The video demonstrates running the massive DeepSeek V4 Pro and Flash models at aggressive 2-bit quantization using distributed computing across two Macs to fit within memory constraints, successfully generating basic runnable code like Snake and Tetris despite some limitations in complex tasks. It also explores the potential of collaborative AI model hosting to overcome hardware limits, highlighting both the promise and challenges of extreme quantization and local large model deployment.
In this video, the presenter explores running DeepSeek V4 Pro and Flash models at aggressive 2-bit quantizations to fit within the memory constraints of a 128 GB system. DeepSeek V4 Pro, with its massive 1.6 trillion parameters, is too large for a single machine, so the presenter uses distributed computing across two Macs—a Mac Studio and a MacBook Pro—to share the workload. The goal is to test whether these heavily compressed models can still produce coherent outputs, particularly focusing on generating runnable code like simple games such as Snake and Tetris.
The Flash model at 2.8-bit quantization successfully generated a Snake game and a Tetris game that ran in the browser, using about 95 GB of memory and producing tokens at around 24-25 tokens per second. However, when attempting more complex tasks like a 3D version of Tetris, the output failed to run properly, resulting in a black screen. This highlighted the limitations of extreme quantization for advanced coding tasks, though basic coding and creative writing still showed promise.

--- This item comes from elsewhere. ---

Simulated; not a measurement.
{"formula": "KPt4Ge4", "space_group": "I422", "property": "electric field gradients and quadrupole couplings", "method": {"name": "r²SCAN", "program": "our DFT code", "known_error": "In our tests on 74 crystals, 83 quadrupole couplings of various elements lay typically 10% from the measured ones, and within 25% four times in five, though small ones can be far off."}, "notes": ["The gradients are for atoms at rest. Vzz is the tensor's principal value of largest size. A coupling is the size of eQVzz/h, for the isotope's tabulated quadrupole moment Q (Stone, IAEA, INDC(NDS)-0833, 2021). The gradients are calculated with harder PAW data than usual, which can change the gradients at elements other than Pt by about a tenth.", "Spin–orbit coupling is left out, which can move the gradients at and beside Pt. In our tests it moved some heavy elements' by next to nothing, and Bi's in Bi₂Se₃ by over half.", "The gradient at Pt is what is left of large parts that cancel. In our repeats of gradients over 0.3 × 10²¹ V/m² that passed our other checks, our DFT code's and VASP's sizes differed by over a quarter at 3 of 36 sites of Pd and 12 of 55 of Pt."], "caution": "Some of these results are doubtful; see the notes after them.", "values": {"sites": {"K": {"Vzz_1e21_V_per_m2": 2.57, "asymmetry": 0.0, "isotope": "39K", "quadrupole_coupling_size_MHz": 3.74, "highest_NQR_line_MHz": 1.87}, "Ge": {"Vzz_1e21_V_per_m2": 6.05, "asymmetry": 0.48, "isotope": "73Ge", "quadrupole_coupling_size_MHz": 28.7, "highest_NQR_line_MHz": 4.69}}}, "structure": {"cell": {"a": 8.633, "c": 4.787}, "sites": [["K", "2a", 0, 0, 0], ["Pt", "8j", 0.1739, 0.6739, 0.25], ["Ge", "8j", 0.3816, 0.8816, 0.25]], "relaxed_in": "r²SCAN", "starting_structure": "a calculated one, made by putting other elements into a structure from the Materials Project or the Crystallography Open Database and relaxing it with the learned potential PET-OMat"}, "ground_state": {"method": "r²SCAN", "program": "our DFT code", "energy_above_hull_meV_per_atom": 0, "magnetic_order": "none"}, "notes_on_the_results": {"notes": ["By Löwdin's projections, Pt's d orbitals hold 9.05 electrons, and dxy + dx²−y² − (dxz + dyz)/2 − dz² is −0.26, with z along the axis of Vzz. These counts move charge from anions to cations, so they compare only between sites with like neighbours, and to about 0.03 electron. A positive imbalance makes Vzz more positive, but uneven p orbitals, which aren't counted, often outweigh it.", "At K and Ge, a coarser mesh of k-points may change the gradient by up to a quarter, or by 0.04 × 10²¹ V/m² where it is small.", "The remaining notes are on the crystal's structure and ground state.", "The crystal's relaxation began in space group I4 with 9 atoms in the primitive cell, and ended within 0.03 Å of the higher symmetry of space group I422."]}, "run_times": {"this_property": ["Our DFT code, r²SCAN single point with electric field gradients, 2 runs (9 atoms, 800 eV cutoff): 51 s (1,215 k-points) and 2.5 min (2,592 k-points) on 16 vCPUs (Intel Xeon).", "Our DFT code, r²SCAN single point (9 atoms, 648 k-points): 85 s on 4 vCPUs (Intel Xeon).", "Together these used 59 vCPU-minutes."]}}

For the DeepSeek V4 Pro model, running at 2.8-bit quantization on the distributed setup consumed around 456 GB of memory on the Mac Studio and 70 GB on the MacBook Pro, with token generation at about 12 tokens per second. While the code output looked syntactically correct, logical bugs prevented the Snake game from running properly. Despite this, the model demonstrated strong reasoning capabilities, correctly answering complex logical questions like the trolley problem, indicating that some core intelligence remains intact even under heavy compression.
The presenter also discussed the potential for expanding this distributed computing approach into a larger network or “lobby” where multiple users could pool their computing resources to run massive AI models collaboratively. This concept raises privacy concerns since prompts would be shared across multiple machines, but possible solutions like encryption or different operational modes could mitigate these risks. The presenter invited viewers to express interest in such a system, which could help overcome hardware limitations as AI models continue to grow in size.
Overall, the video showcased the challenges and possibilities of running state-of-the-art large language models locally with extreme quantization and distributed computing. While the 2.8-bit quantization approach is not yet ideal for complex coding tasks, it still produces coherent and creative outputs, making it a promising experimental step. The presenter encourages viewers to try the shared quantized models and looks forward to future improvements in hardware, quantization techniques, and collaborative computing to better handle these massive AI systems.